Amy, RE: Gates and crew seemed to have come up with a great way to enhance innovation by creating open standards, yet balancing this out with the need for compatibility by creating a cohesive core to promote compatibility.

This is definitely cool and I believe it will be big for Microsoft and the chip players.


One major part of the .NET plan is monthly fee that Microsoft is counting on charging users. I have thought that this presents a significant hurdle to widespread adoption. What do you think about this facet?



To: Amy J who wrote (130569)3/23/2001 11:38:51 PM
From: Joe NYC  Respond to of 186894
 
Amy J,

Re: Microsoft and innovation

For some reason, I am allergic to seeing these 2 words together.

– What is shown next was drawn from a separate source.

At the ML-DFT (r2SCAN) level, Cd$_2$Mg$_5$Si$_8$O$_{22}$F$_2$ (space group No. 160) shows a static k value of 7.1. At the ML-r²SCAN and r²SCAN+rVV10 level, Rb$_2$(N$_3$)Br (space group No. 127) shows a static k value of 5.58. At the ML-r²SCAN and r²SCAN+rVV10 level, Be5Zn4Hg3Te12 (space group Fmm2) shows a static k value of 11.8. At the ML-DFT (r2SCAN) level, yttrium aluminum nitride (YAl$_7$N$_8$) (space group No. 6) shows a static k value of 9.7. At the ML-r²SCAN and r²SCAN+rVV10 level, sodium zinc chloride (NaZnCl$_3$) (space group No. 15) shows a static k value of 5.67. According to ML-r²SCANh, K3Ga3Te2O12 (space group Ia-3d) has a static k value of 8.2. According to ML-DFT (r2SCAN), yttrium zinc indium selenide (YZn$_2$InSe$_4$) (space group No. 6) has a static k value of 23.5. At the ML-DFT (r2SCAN) level, gadolinium zirconium tin oxide (Gd$_4$Zr$_2$SnO$_{12}$) (space group No. 10) shows a static k value of 22.5. At the ML-DFT (r2SCAN) level, neodymium sulfide (Nd$_{10}$S$_{19}$) (space group No. 86) shows a static k value of 18.3. At the ML-r²SCAN and r²SCAN+rVV10 level, CsYMgGaSbS7 (space group P21/c) shows a static k value of 10.1. At the ML-r²SCANh level, La$_2$O$_2$(PuO$_3$) (space group No. 39) shows a static k value of 18.6. According to ML-hybrid DFT (HSE06), potassium silver indium fluoride (K$_2$AgInF$_6$) (space group No. 87) has a static k value of 8.4. According to ML-r²SCAN+U and HSE06, Sm$_8$MgTi$_4$Ni$_3$O$_{24}$ (space group No. 2) has a static k value of 24.3. According to ML-r²SCAN and r²SCAN+rVV10, C$_{13}$H$_{18}$O$_6$ (space group No. 5) has a static k value of 3.62. According to ML-DFT (r2SCAN), lithium magnesium rhodium oxide (LiMgRhO$_4$) (space group No. 74) has a static k value of 12.6. At the ML-DFT (r2SCAN) level, Li4CaP2 (space group R-3m) shows a static k value of 14.9. According to ML-DFT (r2SCAN), Mg3NbN3 (space group Cmcm) has a static k value of 24.7. According to ML-HSEsol, magnesium cadmium selenide (Mg$_3$CdSe$_8$) (space group No. 148) has a static k value of 11.7. According to ML-DFT (r2SCAN), Sc$_6$Si$_{10}$O$_{29}$ (space group No. 2) has a static k value of 9.2. According to ML-hybrid DFT (HSE06), Sr$_3$P$_4$Pb$_3$O$_{16}$ (space group No. 4) has a static k value of 16.2. According to ML-r²SCAN and r²SCAN+rVV10, Rb$_{15}$Bi$_2$Sb$_3$S$_{15}$ (space group No. 6) has a static k value of 8.4. At the ML-DFT (r2SCAN) level, barium magnesium sulfide (BaMg$_2$S$_3$) (space group No. 71) shows a static k value of 14.6. According to ML-r²SCAN and r²SCAN+rVV10, P$_2$S$_3$ (space group No. 2) has a static k value of 6.31. According to ML-r²SCAN+rVV10, MgCd3S4 (space group P-43m) has a static k value of 8.1. At the ML-r²SCAN and r²SCAN+rVV10 level, MgCd2Te3 (space group I-4m2) shows a static k value of 9.2. At the ML-r²SCAN and r²SCAN+rVV10 level, cesium sulfide (Cs$_2$S$_3$) (space group No. 36) shows a static k value of 6.27. At the ML-DFT (r2SCAN) level, SrCaY6TiO13 (space group Cmcm) shows a static k value of 20.7. At the ML-r²SCAN and r²SCAN+rVV10 level, GeI (space group No. 63) shows a static k value of 46.6. According to ML-DFT (r2SCAN), magnesium platinum molybdenum oxide (MgPtMoO$_6$) (space group No. 13) has a static k value of 18.0. According to ML-DFT (r2SCAN), potassium lutetium magnesium sulfide (KLuMg$_6$S$_8$) (space group No. 19) has a static k value of 9.0. According to ML-r²SCAN and r²SCAN+rVV10, vanadium oxide (V$_2$O$_5$) (space group No. 12) has a static k value of 18.1. At the ML-PBEsol+U level, dysprosium cobalt oxide (DyCoO$_2$) (space group No. 12) shows a static k value of 12.7.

But to be objective, what Microsoft is doing is an aspect of innovation, that is perfecting ideas others came up with. Perhaps this is a more important aspect of innovation than invention itself, because it takes one set of skills to invent something, and another to bring the idea to market in a form that appeals to customers. I think Microsoft is probably the closest to 70s and early 80s Japanese style, where they stole or copied major inventions, and manufactured the devices based on those inventions better than the inventor himself.

I am a little behind the curve on .NET, from the little that I do know about it, I don't see the idea as any more open than Windows itself. Microsoft sells Windows, other vendors sell apps that run on top of Windows. Windows is open to anyone to write apps for, but it is not open to anyone to change it. I view .NET in a similar light. (BTW, I am not arguing open - good, closed bad).